Duterte pushes for one military, one police in federal set up

DAVAO CITY, Philippines – He may have declared his openness to a coalition government with the communists and Moro fighters in Mindanao, but Davao City Mayor Rodrigo Duterte said these armed groups should be disbanded to ensure stability and security under a federal system of government, which he has been advocating in the past few weeks.

“No other armed group should be allowed to operate in the country except the Philippine National Police and the Armed Forces of the Philippines,” a press release issued by Duterte’s office quoted the mayor as saying during a recent forum with students of the Angeles University Foundation in Angeles City. Duterte, according to the press release, was responding to a question raised by a student at the university’s St. Cecilia’s Auditorium.

Duterte was in Angeles City as part of his “Listening Tour” as he campaigned for federalism.

“No armed group should be allowed, including the CAFGUs (Citizens Armed Forces Geographical Unit). They all should go,” Duterte said, when asked what he would do to ensure stability in the country if he were the President of the Philippines, saying federalism usually bred “powerful autonomous states, especially in the Bangsamoro.”

Duterte earlier said he was open to a coalition government with the communists and Moro guerrillas, but later qualified that such a coalition would only be possible if the New People’s Army (NPA) and other armed groups would agree to be “demobilized.”

Duterte, a supporter of the peace process between the Philippine government and the Moro Islamic Liberation Front (MILF), said even the MILF, the MNLF (Moro National Liberation Front) and the NPA should be “asked to decommission their firearms” the moment they agree to join him in a unity government.

He said the country’s stability could happen if these groups were disbanded and only the PNP and the AFP were allowed to carry firearms.

He said he had in mind at least 14 federal states with their own state police under the direct supervision of the national police force, while the federal government would retain control over the armed forces, foreign relations and finance.

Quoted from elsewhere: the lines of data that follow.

Relaxed structures: Ga2AlAs3

One point defect at a time was put into Ga2AlAs3: Ga vacancy (site 1 of 4); Al-on-As antisite (site 5 of 6). The perfect cell has 36 atoms. Its lattice was held, and the atoms relaxed.

Ga2AlAs3 (P3m1), relaxed in r2SCAN (VASP):
{"group": "P3m1", "cell": {"a": 4.011, "c": 19.629}, "sites": [["Al", "1a", 0, 0, 0.5], ["Al", "1c", "2/3", "1/3", 0.3331], ["As", "1a", 0, 0, 0.1249], ["As", "1a", 0, 0, 0.625], ["As", "1b", "1/3", "2/3", 0.2918], ["As", "1b", "1/3", "2/3", 0.7918], ["As", "1c", "2/3", "1/3", 0.4584], ["As", "1c", "2/3", "1/3", 0.9583], ["Ga", "1a", 0, 0, 0], ["Ga", "1b", "1/3", "2/3", 0.1667], ["Ga", "1b", "1/3", "2/3", 0.6669], ["Ga", "1c", "2/3", "1/3", 0.8333]]}

Ga2AlAs3 (P3m1), relaxed in PBEsol (GPAW):
{"group": "P3m1", "cell": {"a": 4.024, "c": 19.685}, "sites": [["Al", "1a", 0, 0, 0.4998], ["Al", "1c", "2/3", "1/3", 0.3332], ["As", "1a", 0, 0, 0.125], ["As", "1a", 0, 0, 0.6247], ["As", "1b", "1/3", "2/3", 0.2921], ["As", "1b", "1/3", "2/3", 0.7916], ["As", "1c", "2/3", "1/3", 0.4584], ["As", "1c", "2/3", "1/3", 0.9583], ["Ga", "1a", 0, 0, 0], ["Ga", "1b", "1/3", "2/3", 0.1668], ["Ga", "1b", "1/3", "2/3", 0.6667], ["Ga", "1c", "2/3", "1/3", 0.8333]]}

A neutral Ga vacancy (site 1 of 4) in Ga2AlAs3 (P3m1), 36-atom cell, spin-polarized, relaxed in r2SCAN (VASP):
{"group": "P31m", "cell": {"a": 6.947, "c": 19.629}, "sites": [["Al", "1a", 0, 0, 0.4999], ["Al", "2b", "1/3", "2/3", 0.4997], ["Al", "3c", 0, 0.6665, 0.331], ["As", "1a", 0, 0, 0.1142], ["As", "1a", 0, 0, 0.6261], ["As", "2b", "1/3", "2/3", 0.1241], ["As", "2b", "1/3", "2/3", 0.6257], ["As", "3c", 0, 0.3321, 0.2897], ["As", "3c", 0, 0.3336, 0.7942], ["As", "3c", 0, 0.6664, 0.4576], ["As", "3c", 0, 0.6882, 0.9628], ["Ga", "2b", "1/3", "2/3", 0.9985], ["Ga", "3c", 0, 0.3262, 0.1625], ["Ga", "3c", 0, 0.3343, 0.6688], ["Ga", "3c", 0, 0.6689, 0.8381]]}

A neutral Ga vacancy (site 1 of 4) in Ga2AlAs3 (P3m1), 36-atom cell, spin-polarized, relaxed in PBEsol (GPAW):
{"group": "P31m", "cell": {"a": 6.969, "c": 19.685}, "sites": [["Al", "1a", 0, 0, 0.4998], ["Al", "2b", "1/3", "2/3", 0.4998], ["Al", "3c", 0, 0.6662, 0.3304], ["As", "1a", 0, 0, 0.1073], ["As", "1a", 0, 0, 0.6264], ["As", "2b", "1/3", "2/3", 0.1238], ["As", "2b", "1/3", "2/3", 0.6259], ["As", "3c", 0, 0.3314, 0.2888], ["As", "3c", 0, 0.3338, 0.7953], ["As", "3c", 0, 0.6663, 0.4574], ["As", "3c", 0, 0.6987, 0.9651], ["Ga", "2b", "1/3", "2/3", 0.9978], ["Ga", "3c", 0, 0.3222, 0.1612], ["Ga", "3c", 0, 0.3343, 0.6694], ["Ga", "3c", 0, 0.6688, 0.8397]]}

A neutral Al-on-As antisite (site 5 of 6) in Ga2AlAs3 (P3m1), 36-atom cell, relaxed in r2SCAN (VASP):
{"group": "P31m", "cell": {"a": 6.947, "c": 19.629}, "sites": [["Al", "1a", 0, 0, 0.7895], ["Al", "3c", 0, 0.3333, 0.3329], ["Al", "3c", 0, 0.6655, 0.4993], ["As", "1a", 0, 0, 0.292], ["As", "2b", "1/3", "2/3", 0.2919], ["As", "2b", "1/3", "2/3", 0.7928], ["As", "3c", 0, 0.3323, 0.458], ["As", "3c", 0, 0.3355, 0.9593], ["As", "3c", 0, 0.6647, 0.6239], ["As", "3c", 0, 0.667, 0.1257], ["Ga", "1a", 0, 0, 0.1669], ["Ga", "1a", 0, 0, 0.6639], ["Ga", "2b", "1/3", "2/3", 0.1667], ["Ga", "2b", "1/3", "2/3", 0.6671], ["Ga", "3c", 0, 0.3324, 0.8339], ["Ga", "3c", 0, 0.669, 0.0006]]}

A neutral Al-on-As antisite (site 5 of 6) in Ga2AlAs3 (P3m1), 36-atom cell, relaxed in PBEsol (GPAW):
{"group": "P31m", "cell": {"a": 6.969, "c": 19.685}, "sites": [["Al", "1a", 0, 0, 0.7893], ["Al", "3c", 0, 0.3334, 0.3331], ["Al", "3c", 0, 0.6654, 0.4992], ["As", "1a", 0, 0, 0.2924], ["As", "2b", "1/3", "2/3", 0.2923], ["As", "2b", "1/3", "2/3", 0.7927], ["As", "3c", 0, 0.3322, 0.4581], ["As", "3c", 0, 0.3354, 0.9592], ["As", "3c", 0, 0.6644, 0.6237], ["As", "3c", 0, 0.667, 0.1258], ["Ga", "1a", 0, 0, 0.1672], ["Ga", "1a", 0, 0, 0.6635], ["Ga", "2b", "1/3", "2/3", 0.1669], ["Ga", "2b", "1/3", "2/3", 0.6671], ["Ga", "3c", 0, 0.3323, 0.8336], ["Ga", "3c", 0, 0.6688, 0.0005]]}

He reiterated that the creation of the federal state would be the best option should Congress fail to pass the Bangsamoro Basic Law, especially after some of the senators and congressmen had withdrawn their support following the carnage that ensued after the killing of international terrorist Zulkifli bin Hir, alias Marwan, in Mamasapano, Maguindanao on Jan. 25. Forty-four Special Action Force (SAF) commandos of the Philippine National Police were attacked and killed by MILF and Bangsamoro Islamic Freedom Fighter rebels as they were making their exit out of Mamasapano.

With the BBL in danger of being rejected in Congress, Duterte said federalism would save the peace process in the Southern Philippines.

Some participants raised the fear that powerful and highly autonomous federal States would concentrate power onto themselves, allowing groups like the MILF to strengthen their armed groups, beyond the control of the federal government.

“That is a risk which will be addressed with the decommissioning of the firearms and armaments of the MILF and other armed rebels groups should they agree to join government,” Duterte said.

“This (disarmament) must be implemented without fear or favor,” the Davao City mayor said.